FROM VINES TO PLEASURE
The important crafts of Champagne

Cellar Master Perrier-Jouët : Hervé Deschamps

 
     Born in 1956 into a family from the Champagne region, Hervé Deschamps studied agriculture and oenology at Dijon, going on to earn degrees in both agronomy and oenology.
He completed his studies with work on nutrition and food sciences, before joining Perrier-Jouët in 1983 as oenologist in charge of the fermentation process and the cellar ageing of wines.
     He was soon appointed as assistant to Chef de Cave André Bavaret, the guardian of the Perrier-Jouët house style for almost 30 years. During that time, Hervé learned much about the art of blending the various Champagne wines while retaining the hallmark charm and elegance of Perrier-Jouët’s cuvées.
     In 1993, Hervé succeeded André to become only the seventh Chef de Cave in Perrier-Jouët’s two-hundred-year history.
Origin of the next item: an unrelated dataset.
DFT results

When LiSr2CuSb2 [P-6m2] is calculated with DFT-r2SCAN, the average volume per atom is 27.0 Å³/atom.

Since then he has been in charge of producing the entire Perrier-Jouët range, including Grand Brut (vintage and non-vintage), Blason Rosé and the legendary Belle Epoque and Belle Epoque Rosé cuvées.

     His approach to blending is to view it as a creative process. “I go straight to the blending stage, rather like an artist, trusting in an inexplicable fusion of intuition, sensitivity and skill.”
Emile Gallé, the master glassmaker of the Art Nouveau movement who created the anemone design on the Belle Epoque bottle in 1902, would doubtless approve.